Exercise instructions -> Reproduce precisely the lines of the listing below, starting with the line that contains "Task: estimate the OFR2" and stopping after the line that contains "A: The surface energy is 0.61 J/m2."; include nothing else.

Data records ->
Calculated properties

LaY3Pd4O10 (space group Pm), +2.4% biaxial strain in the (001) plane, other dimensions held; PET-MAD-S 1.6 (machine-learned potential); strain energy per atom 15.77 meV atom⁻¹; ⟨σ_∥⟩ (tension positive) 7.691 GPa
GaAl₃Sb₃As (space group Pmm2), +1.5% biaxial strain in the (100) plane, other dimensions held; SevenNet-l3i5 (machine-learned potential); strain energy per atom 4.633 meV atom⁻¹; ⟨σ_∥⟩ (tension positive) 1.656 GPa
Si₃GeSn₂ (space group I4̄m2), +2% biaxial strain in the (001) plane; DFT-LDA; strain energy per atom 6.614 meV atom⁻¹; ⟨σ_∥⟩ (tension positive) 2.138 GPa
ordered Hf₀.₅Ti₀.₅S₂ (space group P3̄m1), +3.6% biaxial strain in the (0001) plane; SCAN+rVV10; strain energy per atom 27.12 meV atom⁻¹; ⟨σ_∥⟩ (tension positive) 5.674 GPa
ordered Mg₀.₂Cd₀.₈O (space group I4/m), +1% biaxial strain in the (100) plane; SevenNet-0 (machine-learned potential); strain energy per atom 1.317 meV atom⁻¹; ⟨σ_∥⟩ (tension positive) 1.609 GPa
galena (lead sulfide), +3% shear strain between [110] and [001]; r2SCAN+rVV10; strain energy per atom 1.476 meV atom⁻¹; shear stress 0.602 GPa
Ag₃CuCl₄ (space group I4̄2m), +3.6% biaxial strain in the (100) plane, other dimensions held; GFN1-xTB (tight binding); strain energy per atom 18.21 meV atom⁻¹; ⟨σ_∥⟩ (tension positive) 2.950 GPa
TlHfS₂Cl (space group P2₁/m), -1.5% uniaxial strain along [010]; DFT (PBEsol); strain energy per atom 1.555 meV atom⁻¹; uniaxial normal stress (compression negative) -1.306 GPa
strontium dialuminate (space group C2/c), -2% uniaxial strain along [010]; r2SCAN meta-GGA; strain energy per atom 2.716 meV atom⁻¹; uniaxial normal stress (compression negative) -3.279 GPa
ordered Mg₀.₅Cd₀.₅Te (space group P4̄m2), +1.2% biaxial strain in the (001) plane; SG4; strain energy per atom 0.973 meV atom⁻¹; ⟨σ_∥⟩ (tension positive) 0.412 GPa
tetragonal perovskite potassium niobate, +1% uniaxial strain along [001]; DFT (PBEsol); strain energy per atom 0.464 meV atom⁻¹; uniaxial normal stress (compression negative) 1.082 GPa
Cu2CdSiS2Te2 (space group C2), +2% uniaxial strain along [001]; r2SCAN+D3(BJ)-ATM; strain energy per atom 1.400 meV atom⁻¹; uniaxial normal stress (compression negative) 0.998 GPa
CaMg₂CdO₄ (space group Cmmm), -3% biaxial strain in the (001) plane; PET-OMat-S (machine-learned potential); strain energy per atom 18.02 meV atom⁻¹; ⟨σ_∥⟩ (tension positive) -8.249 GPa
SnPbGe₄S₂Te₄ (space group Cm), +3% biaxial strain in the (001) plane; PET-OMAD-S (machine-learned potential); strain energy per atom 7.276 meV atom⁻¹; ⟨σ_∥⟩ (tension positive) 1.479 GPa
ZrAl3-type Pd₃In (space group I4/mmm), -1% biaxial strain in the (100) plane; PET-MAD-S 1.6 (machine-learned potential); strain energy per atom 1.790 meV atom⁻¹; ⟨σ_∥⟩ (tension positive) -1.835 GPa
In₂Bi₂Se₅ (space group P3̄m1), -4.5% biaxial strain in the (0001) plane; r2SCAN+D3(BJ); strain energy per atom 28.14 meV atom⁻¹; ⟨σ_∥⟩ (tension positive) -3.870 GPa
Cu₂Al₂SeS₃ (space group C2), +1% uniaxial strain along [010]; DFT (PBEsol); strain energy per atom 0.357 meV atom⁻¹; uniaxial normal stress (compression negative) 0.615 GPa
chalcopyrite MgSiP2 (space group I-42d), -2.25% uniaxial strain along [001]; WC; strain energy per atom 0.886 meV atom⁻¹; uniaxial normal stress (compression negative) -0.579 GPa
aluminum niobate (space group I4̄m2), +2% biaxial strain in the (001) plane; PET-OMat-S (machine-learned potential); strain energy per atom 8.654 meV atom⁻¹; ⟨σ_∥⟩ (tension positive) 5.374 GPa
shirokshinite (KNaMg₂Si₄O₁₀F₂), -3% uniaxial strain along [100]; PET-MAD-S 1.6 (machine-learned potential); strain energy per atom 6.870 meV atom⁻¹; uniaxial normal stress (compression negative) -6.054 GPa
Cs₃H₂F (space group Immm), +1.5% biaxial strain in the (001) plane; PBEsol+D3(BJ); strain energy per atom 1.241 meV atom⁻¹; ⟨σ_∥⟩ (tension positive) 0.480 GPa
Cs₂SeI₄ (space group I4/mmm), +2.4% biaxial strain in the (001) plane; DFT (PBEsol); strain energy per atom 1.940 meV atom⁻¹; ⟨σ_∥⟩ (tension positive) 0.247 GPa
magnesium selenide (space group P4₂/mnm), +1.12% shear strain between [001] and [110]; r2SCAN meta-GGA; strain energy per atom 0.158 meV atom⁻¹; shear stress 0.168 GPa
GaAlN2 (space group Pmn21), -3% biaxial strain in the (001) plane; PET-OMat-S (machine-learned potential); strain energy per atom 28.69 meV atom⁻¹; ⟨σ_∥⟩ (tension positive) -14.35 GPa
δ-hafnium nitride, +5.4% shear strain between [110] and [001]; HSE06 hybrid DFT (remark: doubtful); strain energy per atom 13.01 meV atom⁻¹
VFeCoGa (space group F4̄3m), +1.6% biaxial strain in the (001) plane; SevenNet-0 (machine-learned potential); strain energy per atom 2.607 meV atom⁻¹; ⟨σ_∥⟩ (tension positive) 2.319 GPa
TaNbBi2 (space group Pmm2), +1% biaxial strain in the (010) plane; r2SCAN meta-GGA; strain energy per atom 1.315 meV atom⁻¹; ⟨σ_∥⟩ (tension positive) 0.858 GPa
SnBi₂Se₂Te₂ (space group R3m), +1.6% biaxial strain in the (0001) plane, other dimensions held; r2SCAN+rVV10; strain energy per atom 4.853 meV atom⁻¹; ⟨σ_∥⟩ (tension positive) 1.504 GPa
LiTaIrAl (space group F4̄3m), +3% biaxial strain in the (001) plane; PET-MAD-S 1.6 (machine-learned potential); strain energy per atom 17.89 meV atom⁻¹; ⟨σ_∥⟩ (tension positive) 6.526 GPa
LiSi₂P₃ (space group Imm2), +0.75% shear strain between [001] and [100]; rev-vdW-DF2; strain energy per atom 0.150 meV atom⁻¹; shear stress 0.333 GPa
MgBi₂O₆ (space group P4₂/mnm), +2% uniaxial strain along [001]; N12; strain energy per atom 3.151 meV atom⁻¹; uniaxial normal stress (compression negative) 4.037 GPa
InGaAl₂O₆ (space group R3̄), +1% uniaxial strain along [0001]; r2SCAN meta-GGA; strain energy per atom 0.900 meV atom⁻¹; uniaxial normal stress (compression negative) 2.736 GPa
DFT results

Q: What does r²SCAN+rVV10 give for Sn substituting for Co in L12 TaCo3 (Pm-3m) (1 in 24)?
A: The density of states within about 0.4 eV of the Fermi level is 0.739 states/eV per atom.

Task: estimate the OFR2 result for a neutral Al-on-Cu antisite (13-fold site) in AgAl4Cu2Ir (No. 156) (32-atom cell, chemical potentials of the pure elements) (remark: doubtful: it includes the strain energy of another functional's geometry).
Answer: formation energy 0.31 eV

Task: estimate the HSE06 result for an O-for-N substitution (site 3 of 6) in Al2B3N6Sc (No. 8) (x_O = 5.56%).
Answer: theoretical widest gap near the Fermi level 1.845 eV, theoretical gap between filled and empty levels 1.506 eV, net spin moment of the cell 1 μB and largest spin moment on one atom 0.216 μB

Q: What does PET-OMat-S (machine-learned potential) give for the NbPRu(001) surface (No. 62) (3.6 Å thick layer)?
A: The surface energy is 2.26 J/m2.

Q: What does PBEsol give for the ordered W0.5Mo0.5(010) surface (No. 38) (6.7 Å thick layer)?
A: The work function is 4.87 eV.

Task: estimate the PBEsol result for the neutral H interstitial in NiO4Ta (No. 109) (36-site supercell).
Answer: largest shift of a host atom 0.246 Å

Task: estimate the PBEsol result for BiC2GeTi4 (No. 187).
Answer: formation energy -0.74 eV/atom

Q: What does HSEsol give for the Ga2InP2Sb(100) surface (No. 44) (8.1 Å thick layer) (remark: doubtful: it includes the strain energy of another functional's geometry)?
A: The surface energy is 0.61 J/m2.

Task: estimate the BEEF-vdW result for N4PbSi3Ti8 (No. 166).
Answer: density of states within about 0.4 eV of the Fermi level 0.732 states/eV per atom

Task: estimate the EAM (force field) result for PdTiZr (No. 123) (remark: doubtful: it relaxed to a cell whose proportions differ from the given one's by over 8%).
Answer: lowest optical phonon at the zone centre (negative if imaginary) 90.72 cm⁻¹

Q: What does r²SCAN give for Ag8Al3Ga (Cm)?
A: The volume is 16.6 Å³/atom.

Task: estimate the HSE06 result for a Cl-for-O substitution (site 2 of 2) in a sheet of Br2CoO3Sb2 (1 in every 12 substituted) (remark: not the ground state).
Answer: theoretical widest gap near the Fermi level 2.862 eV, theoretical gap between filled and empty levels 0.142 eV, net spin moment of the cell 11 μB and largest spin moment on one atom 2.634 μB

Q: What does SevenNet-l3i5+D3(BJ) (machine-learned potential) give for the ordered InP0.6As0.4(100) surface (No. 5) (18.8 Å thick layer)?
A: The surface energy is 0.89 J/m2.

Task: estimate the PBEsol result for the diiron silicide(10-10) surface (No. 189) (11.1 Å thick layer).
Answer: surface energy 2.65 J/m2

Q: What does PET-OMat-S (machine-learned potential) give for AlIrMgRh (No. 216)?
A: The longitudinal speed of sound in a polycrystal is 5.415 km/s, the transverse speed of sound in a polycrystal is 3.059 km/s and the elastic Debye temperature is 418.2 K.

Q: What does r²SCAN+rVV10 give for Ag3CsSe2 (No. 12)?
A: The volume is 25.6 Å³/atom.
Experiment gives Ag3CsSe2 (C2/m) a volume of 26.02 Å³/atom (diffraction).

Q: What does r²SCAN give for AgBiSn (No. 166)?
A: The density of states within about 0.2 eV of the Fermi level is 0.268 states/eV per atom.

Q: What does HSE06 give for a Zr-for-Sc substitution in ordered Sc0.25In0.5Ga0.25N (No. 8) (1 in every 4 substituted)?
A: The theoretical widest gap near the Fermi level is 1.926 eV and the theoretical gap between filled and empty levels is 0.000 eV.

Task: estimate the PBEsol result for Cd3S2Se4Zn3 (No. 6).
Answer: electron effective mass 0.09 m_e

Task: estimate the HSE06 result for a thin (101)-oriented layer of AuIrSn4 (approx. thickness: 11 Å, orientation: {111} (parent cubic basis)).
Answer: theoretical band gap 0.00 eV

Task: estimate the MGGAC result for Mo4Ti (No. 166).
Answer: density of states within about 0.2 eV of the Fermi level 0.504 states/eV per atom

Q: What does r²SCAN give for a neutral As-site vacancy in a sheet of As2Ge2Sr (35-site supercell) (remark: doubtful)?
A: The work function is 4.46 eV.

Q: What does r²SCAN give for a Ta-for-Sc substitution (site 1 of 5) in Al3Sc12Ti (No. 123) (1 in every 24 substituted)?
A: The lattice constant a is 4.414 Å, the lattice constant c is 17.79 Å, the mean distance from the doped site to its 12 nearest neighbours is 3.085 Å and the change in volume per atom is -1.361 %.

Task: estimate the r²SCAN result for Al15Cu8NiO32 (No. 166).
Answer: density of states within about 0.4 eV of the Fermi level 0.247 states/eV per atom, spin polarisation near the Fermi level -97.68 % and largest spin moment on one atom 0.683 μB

Reply to the exercise ->
Task: estimate the OFR2 result for a neutral Al-on-Cu antisite (13-fold site) in AgAl4Cu2Ir (No. 156) (32-atom cell, chemical potentials of the pure elements) (remark: doubtful: it includes the strain energy of another functional's geometry).
Answer: formation energy 0.31 eV

Task: estimate the HSE06 result for an O-for-N substitution (site 3 of 6) in Al2B3N6Sc (No. 8) (x_O = 5.56%).
Answer: theoretical widest gap near the Fermi level 1.845 eV, theoretical gap between filled and empty levels 1.506 eV, net spin moment of the cell 1 μB and largest spin moment on one atom 0.216 μB

Q: What does PET-OMat-S (machine-learned potential) give for the NbPRu(001) surface (No. 62) (3.6 Å thick layer)?
A: The surface energy is 2.26 J/m2.

Q: What does PBEsol give for the ordered W0.5Mo0.5(010) surface (No. 38) (6.7 Å thick layer)?
A: The work function is 4.87 eV.

Task: estimate the PBEsol result for the neutral H interstitial in NiO4Ta (No. 109) (36-site supercell).
Answer: largest shift of a host atom 0.246 Å

Task: estimate the PBEsol result for BiC2GeTi4 (No. 187).
Answer: formation energy -0.74 eV/atom

Q: What does HSEsol give for the Ga2InP2Sb(100) surface (No. 44) (8.1 Å thick layer) (remark: doubtful: it includes the strain energy of another functional's geometry)?
A: The surface energy is 0.61 J/m2.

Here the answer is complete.